JEFFREY KAYE: Getting rental assistance to those in need would be accomplished more efficiently if there were fewer housing agencies, according to the Bush administration. Consolidation of many of the 2,500 local agencies could result in substantial savings, says Liu.
MICHAEL LIU: We have a very inefficient delivery system, where over half of the housing agencies that deal with the program today handle fewer than 250 vouchers. About 890 agencies have fewer than 100 vouchers.
We certainly can find a better way.
JEFFREY KAYE: At the Center on Budget and Policy Priorities, Sard agrees there's room for reform.

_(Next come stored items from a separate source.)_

Simulation summary

With vdW-DF-cx, we obtain for ordered NbBr2.5Cl1.5 [Cm, #8] a mixing energy relative to NbCl4 and NbBr4 in the C2/m structure of 13.01 meV/atom.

First-principles data

Q: What does DFT (PBEsol) give for YTaO₄ (yttrium orthotantalate) in P2₁ (+1% biaxial strain parallel to (001))?
A: The electron effective mass is 1.34 m0.

Q: What does PBE+D3(BJ) give for WMo₃Se₈ in P6̄m2 (applied [0001]–[112̄0] shear of +4.5%)?
A: The mean distance to the closest neighbouring atom is 2.525 Å, the minimum first-shell coordination distance d_min of Mo is 2.523 Å and the first-shell Mo bond distance (max.) is 2.529 Å.

Q: What does SevenNet-0 (machine-learned potential) give for TaNbC₂ in P6̄m2?
A: The E_f is -0.39 eV atom⁻¹.

Task: estimate the DFT (PBEsol) result for InGaZnO4 in R3m (-3% uniaxial strain along [11-20]).
Answer: strain-induced change in total energy 5.554 meV per atom and axial stress under uniaxial loading (tensile positive) -5.004 GPa

Task: estimate the DFT-LDA result for wurtzite zinc monosulfide in P6₃mc (wurtzite input cell) (remark: doubtful: it includes the strain energy of another functional's geometry).
Answer: relative energy E_rel vs. the P63mc (form 1) polymorph 3.07 meV per atom

Q: What does DFT (PBEsol) give for ScPtCdAl in F4̄3m?
A: The DOS within ~0.2 eV of E_F is 0.457 states/eV per atom and the average v_F is 4.999 10⁵ m/s.

Q: What does PBE+D3(BJ) give for TaVO5 in P21/m (remark: doubtful)?
A: The electron effective mass is 1.66 m0.

Task: estimate the DFT (PBE) result for CoNiCu in P3m1 (+1.5% biaxial strain parallel to (101̄0)).
Answer: magnetic moment per atom 0.70 Bohr magnetons per atom

Task: estimate the revPBE result for InAl₇N₈ in P3m1 (-1% biaxial strain parallel to (101̄0)).
Answer: calculated VBM–CBM gap 1.67 eV

Task: estimate the r2SCAN+D3(BJ) result for alpha-beryllium dichloride in Ibam (remark: without LO-TO splitting).
Answer: top zone-centre optical mode 693 cm⁻¹

Task: estimate the DFT (PBEsol) result for Co₃PdMn₃ in R3.
Answer: V/N 10.8 Å3/atom

Q: What does r2SCAN meta-GGA give for FeB₂N₃ in R32?
A: The magnetic moment per atom is 0.33 Bohr magnetons per atom.

Task: estimate the DFT (PBE) result for CoNi2Si2 in I4/mmm (at 3 GPa).
Answer: magnetic moment per atom 0.13 Bohr magnetons per atom

Task: estimate the DFT (PBE) result for YLuSi2O7 in C2.
Answer: V/N 13.1 Å3/atom

Q: What does PBE+D3(BJ) give for Hf₂ZrSe₆ in P3̄m1 (+1.2% biaxial strain parallel to (0001))?
A: The unit-cell parameter a is 3.767 Å, the lattice parameter c is 18.11 Å, the D_calc is 6.880 g/cm³, the mean distance to the closest neighbouring atom is 2.682 Å, the minimum first-shell coordination distance d_min of Hf is 2.677 Å and the first-shell Hf bond distance (max.) is 2.677 Å.

Task: estimate the LAK result for BaSrHf2O6 in P4/mmm (remark: doubtful).
Answer: directionally averaged hole effective mass (harmonic mean) 1.292 m0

{"compound": "rhombohedral Ca-Pt-Rh compound Ca₂Pt₃Rh", "space_group": "No. 166", "method": "r2SCAN", "bulk resistivity × MFP, c direction [10⁻¹⁶ Ω m²]": 18.99}
{"compound": "tetragonal Zr-Ru-Rh compound Zr₄RuRh", "space_group": "No. 123", "method": "r2SCAN", "bulk resistivity × MFP, c direction [10⁻¹⁶ Ω m²]": 27.44}
{"compound": "tetragonal Ru-Al compound Ru₂Al₃", "space_group": "No. 139", "method": "r2SCAN", "bulk resistivity × MFP, c direction [10⁻¹⁶ Ω m²]": 32.20}
{"compound": "tetragonal CaLu₂SbN", "space_group": "No. 123", "system": "on the lattice of CaLa2SbN", "method": "PBEsol", "bulk resistivity × MFP, c direction [10⁻¹⁶ Ω m²]": 9.817}
{"compound": "hexagonal Ti-Ag compound TiAg", "space_group": "No. 187", "system": "3 + 3 superlattice", "method": "PBEsol", "bulk resistivity × MFP, c direction [10⁻¹⁶ Ω m²]": 38.88}
{"compound": "hexagonal Sc-Zr-Cu-Ga compound ScZrCu₂Ga₂", "space_group": "No. 187", "method": "r2SCAN", "bulk resistivity × MFP, c direction [10⁻¹⁶ Ω m²]": 10.18}
{"compound": "tetragonal strontium calcium silicide (SrCa₂Si)", "space_group": "No. 123", "method": "PBEsol", "bulk resistivity × MFP, c direction [10⁻¹⁶ Ω m²]": 15.88}
{"compound": "tetragonal zirconium ruthenium cobalt silicide (ZrRuCoSi₂)", "space_group": "No. 119", "method": "r2SCAN", "bulk resistivity × MFP, c direction [10⁻¹⁶ Ω m²]": 10.21}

DFT-LDA run on SrCaTi2O6 (P4/mmm, No. 123) finished: unit-cell parameter a = 3.837 Å, c = 7.669 Å, calculated density = 4.699 g/cc, mean distance to the closest neighbouring atom = 2.069 Å
LDA (VWN) run on WPtS4 (P-6m2, No. 187) finished: mean density of states in a window of roughly ±0.2 eV centred on EF = 0.532 states/eV per atom
MACE-MPA-0 (machine-learned potential) run on Cu2CoGa (Fm-3m, No. 225) finished: formation energy = 0.05 eV atom⁻¹
GGA-PBE run on ReMoO6 (P4/mnc, No. 128) (remark: doubtful) finished: mean density of states in a window of roughly ±0.4 eV centred on EF = 0.142 states/eV per atom
GGA-PBEsol run on SnSi13 (R3), on the lattice of GeSi13 finished: elastic stiffness c33 = 195.2 GPa, elastic stiffness c44 = 52.37 GPa, Poisson's ratio (Voigt–Reuss–Hill average) = 0.259, longitudinal wave velocity of the polycrystalline aggregate = 7.923 km s⁻¹, transverse elastic wave velocity in the polycrystal = 4.518 km s⁻¹, Debye temperature (elastic) = 548.8 K
DFT-LDA run on Y2RuMnO6 (Fm-3m) finished: degree of spin polarisation around EF = -35.37 %, largest local spin magnetic moment μ_spin = 2.132 μ_B
HSE run on In5P2As3 (R3m, No. 160) finished: calculated direct band gap = 0.486 eV; vs measured: In5P2As3 (alloy, F-43m): band gap = 0.79 eV (film, 77 K, photoluminescence)
GGA-PBE run on Sr2GaTaO6 (C2/m) finished: formation energy = -2.77 eV atom⁻¹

Calculated properties

## RuTa2CN2 (Pm, no. 6)
HSE06 hybrid DFT results
volume: 11.2 Å³/atom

formula, system, method, remark, magnetic moment [μB per atom]
L21 MnFe₂Ge, "(110) facet, 7.9 Å thick", PBEsol, doubtful, 0.4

Computed values

[hybrid DFT (HSE06)] (110) VPtGa surface (space group I4mm), film thickness 9.8 Å: workfunction = 4.39 eV
[hybrid DFT (HSE06)] (010) Y2Ni2Ga surface (space group Immm), film thickness 13.2 Å: workfunction = 3.45 eV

At the r2SCAN+rVV10 level, the reaction Si-H* + SiMe3(NMe2) → Si-SiMe3* + HNMe2 (SiMe3(NMe2) = (dimethylamino)trimethylsilane) on Si-H-terminated α-cristobalite SiO2(101) (4.9 groups/nm²) (lateral cell area: 1.63 nm²) shows a H–N separation at the saddle point for the bond that forms of 1.03 Å, a Si-Si separation at the saddle point (bond formed in the reaction) of 3.11 Å, a Si–H separation at the saddle point for the bond that breaks of 2.42 Å and a lower bound on the imaginary frequency of the transition state of 40 cm-1.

Computed values

compound; space group; system; method; remark; one-third of the trace of the high-frequency dielectric tensor; n∞ (orientational average); measured
trigonal Zn5CdS4Se2; P3m1; using the MgZn5S4Se2 cell parameters; PBEsol; doubtful; 6.668; 2.582; -
orthorhombic MgCaSrPSb; Cmc21; -; PBEsol; doubtful; 9.475; 3.078; -
Sr2AlNbO6; Fm-3m; +1% biaxial strain in the (110) plane; PBEsol; -; 4.640; 2.154; -
hexagonal PdSrO3; P63mc; -; r2SCAN; -; 5.268; 2.295; -
monoclinic Zn4Be2Se2Te3S; Cm; -; PBEsol; doubtful; 7.596; 2.756; -
orthorhombic distrontium silicate (Sr2SiO4); Fddd; -; AK13; -; 2.719; 1.649; Sr2SiO4 (phase not stated): refractive index 1.752 (at 656.3 nm, greatest principal value)
cubic NaCs3Se; Pm-3m; -; PBEsol; doubtful; 8.157; 2.856; -
Ba4Ge2SeS7; P1; -; r2SCAN; -; 4.686; 2.165; -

DFT results

B3PW91 run on NaLiMg₄In₂Se₈ in Pm (remark: doubtful: it includes the strain energy of another functional's geometry) finished: formation energy referenced to the Ama2 phases of NaMg₂InSe₄ and LiMg₂InSe₄ = 4.142 meV per atom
Simulation summary

[r²SCAN+U] MoNb₁₇Ti₆O₃₆ (P1, No. 1): G = 79 GPa, modulus of elasticity = 205 GPa
[DFT (r2SCAN)] ScY₄N₅ (I4/m, No. 87): K_0 = 175 GPa
[hybrid DFT (HSE06)] CaGaAlSe4 (P4/nbm): computed E_gap = 3.31 eV
[r²SCAN+rVV10] Ga₄Sc₃La₂ (P2₁/c, No. 14), (110) facet: surface energy σ = 1.36 J m-2
[DFT (r2SCAN)] zinc-blende yttrium nitride: K_0 = 118 GPa
[r²SCAN+U] Ga₂Mn₃O₈ (C2/m, No. 12): G = 72 GPa, modulus of elasticity = 190 GPa
[the RPA on formation and cohesion (on r²SCAN's orbitals)] La3ScO (Pm-3m): formation energy in the random phase approximation = -1.19 eV per atom
[DFT (r2SCAN)] Ag16Cu8MoP7Se32 (P1), (001) surface: surface energy σ = 0.33 J m-2
[r²SCAN+rVV10] defect chalcopyrite CdGa2Te4 (I-4): G = 18 GPa, modulus of elasticity = 46 GPa
[DFT (r2SCAN)] HfNb2Re (Fm-3m), (100) surface: surface energy σ = 2.57 J m-2
[band alignment in G0W0 (on r²SCAN's bands)] GeSe₂ (germanium diselenide) (Fdd2, No. 43), (110) facet: IP (G0W0) = 6.93 eV, G0W0 electron affinity = 4.01 eV, CBM energy above the H⁺/H₂ redox level at pH 7 (G₀W₀) = 0.02 eV, depth of the G₀W₀ valence band maximum below the water oxidation level at pH 7 = 1.67 eV, limiting driving force for water splitting at pH 7 on the most stable surface (G0W0) = 0.02 eV
[DFT (r2SCAN)] EuPd2Al3 (P6/mmm): G = 50 GPa, modulus of elasticity = 130 GPa
[DFT (r2SCAN)] Mn₃Ta (Fm3̄m, No. 225): computed E_gap = 0.00 eV
[hybrid DFT (HSE06)] CoCd₇Hg₂₄Se₃₂ (Cm, No. 8): computed E_gap = 0.32 eV
[DFT (r2SCAN)] NbMg₂N₃ (Cmc2₁, No. 36): K_0 = 125 GPa
[a search for surface states (r²SCAN+rVV10)] GaInCu₂Te₂Se₂ (C2, No. 5) (remark: may differ on a face or cut of like energy): computed in-gap extent of unoccupied surface states below the bulk CBM = 0.00 eV, computed intrusion of filled surface bands into the bulk gap = 0.00 eV, computed energy range of the band gap covered by surface states = 0.00 eV
[the study of adsorption in HSE06+D4 (starting from r²SCAN's structures)] MoVFeO₇ (P1̄, No. 2), (010) facet: H₂O adsorption energy (HSE06+D4) = -0.69 eV, NH₃ adsorption energy (HSE06+D4) = -1.06 eV, adsorption energy of H₂O relative to that of NH₃ at the HSE06-D4 level = 0.37 eV
[DFT (PBEsol)] Pd7Se2 (P21/c): V/N = 15.3 Å3/atom; vs lab value: volume = 15.45 Å³/atom (diffraction)
[DFT (r2SCAN)] Ba4Ru3O10 (Cmce), (010) surface (remark: on (010), next to Ba and O): dissociative chemisorption energy of H₂ with fragments on neighbouring sites at the r²SCAN level = 0.29 eV
[NEVPT2] CdBeGe₂As₄ (I4̄, No. 82): Co²⁺ ⁴T_1(F) absorption band energy = 1.06 eV, ⁴T1(P) crystal-field transition energy of divalent cobalt = 2.46 eV
[DFT (r2SCAN)] Ga₃Fe₅Ge₂ (P2₁, No. 4): total magnetic moment per atom = 0.98 μ_B/atom
[hybrid DFT (HSE06)] BiNbO₄ (bismuth niobate) (Pnna, No. 52): formation energy = -2.14 eV per atom
[DFT (r2SCAN)] SnHgCu₂S₄ (I4̄2m, No. 121): computed E_gap = 0.00 eV; vs lab value: band gap = 0.83 eV (powder, UV/Vis/NIR diffuse reflectance)
[HSEsol] CuAu-ordered GaInP₂ (P4̄m2, No. 115): formation energy = -0.39 eV per atom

But she says a system of federal block grants to the states is the wrong way to go, since in the past, block grants for low- income people have often resulted in reduced funding when adjusted for inflation.
BARBARA SARD: A block grant funding structure will, in all likelihood, reduce the funding available to the program, and that will mean that the number of families receiving assistance will go down, and the amount of assistance they receive will also go down.
MICHAEL LIU: There shouldn't be the assumption that just because a program goes down in funding, that that necessarily means that that was something that is not justified.
We believe that we'll have much more efficiency built into this system, a much simpler program, where you have less errors, or loss of dollars, that we will have the resources that we need to serve those who we want to help.
JEFFREY KAYE: The Bush administration's plan to overhaul Section 8 is subject to approval by Congress, which is holding hearings on the proposal.